Current structure
Sub1 and Sub2 (both taxable Canadian corporations and wholly-owned subsidiaries of Parent) are currently the sole partners of a general partnership (“Partnership”). Partnership’s business generates income under s. 12(1)(a) and Partnership claims a reserve under s. 20(1)(m).
Proposed transactions
- Partnership will pay to Sub1 a reasonable amount for undertaking to assume Partnership’s prepaid revenue obligations (by assigning an equivalent amount of the Parent-Partnership Note as payment), and a joint election will be made under s. 20(24).

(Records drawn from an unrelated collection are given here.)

Properties predicted by machine learning for materials that may not exist (not first-principles results)

Task: estimate the ML-r²SCAN+rVV10 with HSE06 band edges result for TiAl(101) on MgTiO3(10−14) (ilmenite structure).
Answer: Φ_Bn 0.8 eV

Task: estimate the ML-HSE06 result for N on S's site in SiS2 (space group Ibam) (remark: further charges may be stable).
Answer: acceptor level (-/0) above E_v 1.4 eV

Q: What does ML-HSE06 give for Cu2MnSnTeS3 (space group Cm)?
A: The high-frequency dielectric constant is 7.9.

Q: What does ML-r²SCAN+rVV10 give for non-crystalline Ge₀.₃₄Te₀.₅₁Se₀.₁₅ (remark: a learned potential made the glass)?
A: The Young's modulus E is 21 GPa.

Task: estimate the ML-r²SCAN+rVV10 result for a film of CuZn(110) on LaInO₃(100) (remark: this method failed a lab check).
Answer: work of separation W_sep 1.3 J m⁻²

Q: What does ML-r²SCAN+rVV10 give for TiO₂(101) [I4₁/amd] with a Bi₂Se₃(0001) overlayer (remark: this method failed a lab check)?
A: The work of separation W_sep is 0.3 J m⁻².

Q: What does ML-r²SCAN+rVV10 with HSE06 band edges give for the CuRhO₂(011̄2)/Mg₃NF₃(100) interface?
A: The valence band offset (CuRhO₂ relative to Mg₃NF₃) is 1.3 eV.

Q: What does ML-r2SCAN give for La4B6O15 (space group C2/c)?
A: The bulk modulus B is 150 GPa.

Task: estimate the ML-r²SCAN+rVV10 with HSE06 band edges result for ZnF₂(101) with an YAg(110) overlayer (remark: this method failed a lab check).
Answer: Φ_Bn 0.8 eV

Q: What does ML-r²SCAN+rVV10 give for hexagonal GaN(112̄0) with a La₃TaO₇(100) overlayer (remark: this method failed a lab check)?
A: The work of separation W_sep is 1.2 J m⁻².

Q: What does ML-r2SCAN give for Be₃Hf on an amorphous ZrO₂ substrate (remark: a learned potential made the glass; this method failed a lab check)?
A: The EWF is 3.8 eV.

Q: What does ML-r²SCAN+rVV10 give for a neutral N vacancy in Sr2MgN2 (space group I4/m) (N-rich)?
A: The energy of formation is 2.2 eV.

Q: What does ML-r2SCAN give for crystalline Ir₃Hf on an amorphous HfSiO₄ substrate, interfacial oxygen 7 nm⁻² (remark: a learned potential made the glass)?
A: The unrelaxed interfacial separation energy per unit area is 2.3 J m⁻².

Task: estimate the ML-r2SCAN result for the (112̄6) surface of Lu₂Se₃ (space group #148).
Answer: specific surface energy 0.6 J m⁻²

Task: estimate the ML-r2SCAN result for an amorphous SiO₂/HfO₂ stack with an oxide layer whose cations are 50% barium and 50% radium (remark: a learned potential made the glass; this method failed a lab check; the HfO2 is largely crystalline).
Answer: V_t shift -1.27 V

Q: What does ML-r²SCAN+rVV10 give for GaAsSe₃ (space group #160)?
A: The formation enthalpy is -0.3 eV per atom.

Task: estimate the ML-r2SCAN result for TiSe₁₅P₆₄ (space group #14).
Answer: bulk modulus B 19 GPa

Task: estimate the ML-r²SCAN+rVV10 with HSE06 band edges result for SrO(100) with an Ir₃Si(001) overlayer (remark: this method failed a lab check).
Answer: Φ_Bn 1.9 eV

Q: What does ML-r2SCAN give for non-crystalline In₀.₀₆Si₀.₄Se₀.₅₄ (remark: a learned potential made the glass)?
A: The static dielectric constant ε_0 is 9.

Task: estimate the ML-r²SCAN with HSE06 band edges result for Cr on Mg's site in Mg2Si (space group Fm-3m) (remark: further charges may be stable).
Answer: acceptor level (-/0) above E_v 0.4 eV

Task: estimate the ML-r2SCAN result for YSb on SiGe(110).
Answer: interfacial energy γ 0.9 J m⁻²

Q: What does ML-r2SCAN give for Ir₃Pb on an amorphous Al₂O₃ substrate, interfacial oxygen 2 nm⁻² (remark: a learned potential made the glass)?
A: The unrelaxed interfacial separation energy per unit area is 1.1 J m⁻².

Task: estimate the ML-r2SCAN result for Ni₅GaZn₂ (space group #115).
Answer: shear modulus 71 GPa

Task: estimate the ML-r²SCAN, quasi-harmonic to first order result for Ti₂Cr₃C₄ (space group #12).
Answer: mean linear thermal expansion coefficient at room temperature from r2SCAN 6 10⁻⁶/K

| formula | space group | system | functional | remark | result |
|---|---|---|---|---|---|
| crystalline Hf3Nb on amorphous HfSiO4 with 4.5 O/nm² between them | - | - | ML-DFT (r2SCAN) | a learned potential made the glass | unrelaxed work of separation 2.16 J/m² |
| Zr6NiPt2 | P-62m | - | ML-DFT (r2SCAN) | - | bulk modulus 135 GPa |
| TaVFe2Sb2 | Pm | neutral Sb vacancy, Sb-rich | ML-DFT (r2SCAN) | - | formation energy 4.87 eV |
| Ba₄Ta₄Fe₇O₁₉ | Cm, monoclinic | - | ML-DFT (r2SCAN) | - | bulk modulus 138 GPa |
Neural-network predictions for materials that may not exist (not first-principles results).

Calculations on Mo-Ir-Pt glass (36 at.% Ir and 13 at.% Pt, balance Mo) with ML-r²SCAN (remark: a learned potential made the glass) yield a formation energy per atom of 0.0 eV atom⁻¹.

A (130)-oriented surface of Na3CoO4 (space group Pmn21) was studied in ML-DFT-r2SCAN, where its surface formation energy equals 0.43 J m⁻².
Within ML-DFT-r2SCAN, SbIrPdZn (space group I-4m2) is found to have a Drude plasma energy ħΩ_p of 4.74 eV.
the junction between Ga0.3125In0.6875As and In0.0625Al0.875Ga0.0625As (substrate: InP(001)) was studied in ML-HSE06 + spin-orbit coupling (remark: this method failed a lab check), where its barrier height for electrons going from In0.6875Ga0.3125As to In0.0625Al0.875Ga0.0625As equals 0.80 eV.
Within ML-DFT-r2SCAN, Sr8Nb8Te21Se3 (space group P4/mmm) is found to have a ΔHf of -1.11 eV atom⁻¹.
Within ML-DFT-r2SCAN, the (105) surface of Co7CdGa2 (space group I4/mmm) is found to have a surface formation energy of 1.55 J m⁻².
Within ML-HSE06 + spin-orbit coupling, the junction between Al0.875Ga0.125As0.875P0.125 and Al0.1875Ga0.8125As0.5625Sb0.4375 (substrate: In0.125Ga0.875P(110)) (remark: this method failed a lab check) is found to have a barrier height for holes going from Al0.875Ga0.125As0.875P0.125 to Al0.1875Ga0.8125As0.5625Sb0.4375 of -1.16 eV.
CsGe8H (space group P2/m) was studied in ML-DFT-r2SCAN, where its conduction-band effective mass equals 0.143 m_0.
Within ML-DFT-r2SCAN, LiGeS2 (space group P-1) is found to have a conduction-band effective mass of 0.58 m_0.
monoclinic MgSiO$_{3}$ (C2/c), Si-site C / ML-r2SCAN with HSE06 band edges (remark: further charges may be stable) / (0/+) donor level above the valence band 1.32 eV
RhF3 (R-3c), interstitial H / ML-r2SCAN with HSE06 band edges (remark: further charges may be stable) / (0/+) donor level above the valence band 2.20 eV
cubic ordered InAs$_{0.25}$P$_{0.75}$ (P$\bar{4}$3m), P-site Se / ML-DD-RSH-CAM (remark: further charges may be stable) / (0/+) donor level above the valence band 1.17 eV
tetragonal Bi$_{7}$Sn$_{7}$Ag$_{8}$Ba$_{28}$Sb (P4/nmm), Bi on the Sn site / ML-r2SCAN+rVV10 with HSE06 band edges (remark: further charges may be stable) / (0/+) donor level above the valence band 0.53 eV
monoclinic ordered Ga$_{0.75}$Al$_{0.25}$N (Cm), N-site O / ML-HSE06 (remark: further charges may be stable) / (0/+) donor level above the valence band 3.69 eV
Ca3AlP3 (Pnma), B on P's site / ML-r2SCAN with HSE06 band edges (remark: further charges may be stable) / (0/+) donor level above the valence band 0.23 eV
orthorhombic potassium copper sulfide KCuS (Pnma), Cu-site vanadium / ML-HSE06 (remark: further charges may be stable) / (0/+) donor level above the valence band 1.37 eV
hexagonal CaCN$_{2}$ (P6$_{3}$/mmc), native N interstitial / ML-HSE06 (remark: further charges may be stable) / (0/+) donor level above the valence band 1.35 eV
cubic lithium aluminum germanide LiAlGe (F$\bar{4}$3m), Li-site Mn / ML-r2SCAN with HSE06 band edges (remark: further charges may be stable) / (0/+) donor level above the valence band 0.25 eV
tetragonal BeCuAgSiS$_{4}$ (I$\bar{4}$), Be on the Ag site / ML-HSE06 (remark: further charges may be stable) / (0/+) donor level above the valence band 2.67 eV
spinel Rh$_{2}$ZnO$_{4}$, Rh-site vanadium / ML-HSE06 (remark: further charges may be stable) / (0/+) donor level above the valence band 0.79 eV
monoclinic magnesium vanadium oxide MgV$_{2}$O$_{6}$ (C2/m), vanadium on the Mg site / ML-DD-RSH-CAM (remark: further charges may be stable) / (0/+) donor level above the valence band 3.23 eV
hexagonal W$_{3}$Te$_{2}$S$_{4}$ (P$\bar{6}$m2), Fe in an interstitial position / ML-HSE06 (remark: further charges may be stable) / (0/+) donor level above the valence band 0.74 eV
monoclinic magnesium zinc oxide Mg$_{5}$ZnO$_{6}$ (C2/m), Zn-site Al / ML-r2SCAN with HSE06 band edges (remark: further charges may be stable) / (0/+) donor level above the valence band 5.51 eV
monoclinic calcium bismuth scandium oxide Ca$_{2}$BiScO$_{6}$ (P2$_{1}$/c), O vacancy defect / ML-DD-RSH-CAM (remark: further charges may be stable) / (0/+) donor level above the valence band 2.96 eV
monoclinic lanthanum copper selenide LaCuSe$_{2}$ (P2$_{1}$/c), Cu-site Mn / ML-HSE06 (remark: further charges may be stable) / (0/+) donor level above the valence band 1.58 eV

- Sub2 will transfer its interest in Partnership to Sub1 in consideration for Sub1 Preferred Shares and a non-interest bearing promissory note (the “Sub1 Note”), jointly electing under s. 85(1). As a consequence Partnership will cease to exist, Sub1 will become the sole owner of all the Partnership property and Sub1 will become subject to all the remaining obligations of Partnership, and immediately after the time that Partnership ceased to exist, Sub1 will carry on alone the business that was the business of Partnership. The transferred assets included prepaid expenses.
Ruling
Except to the extent that the prepaid expenses were deducted in computing the income of Partnership in a prior taxation year, subject to paragraph 18(1)(a) or section 67, Sub1 will be entitled to deduct in computing its income for any particular year the prepaid expenses pursuant to ss. 9(1) and 18(9).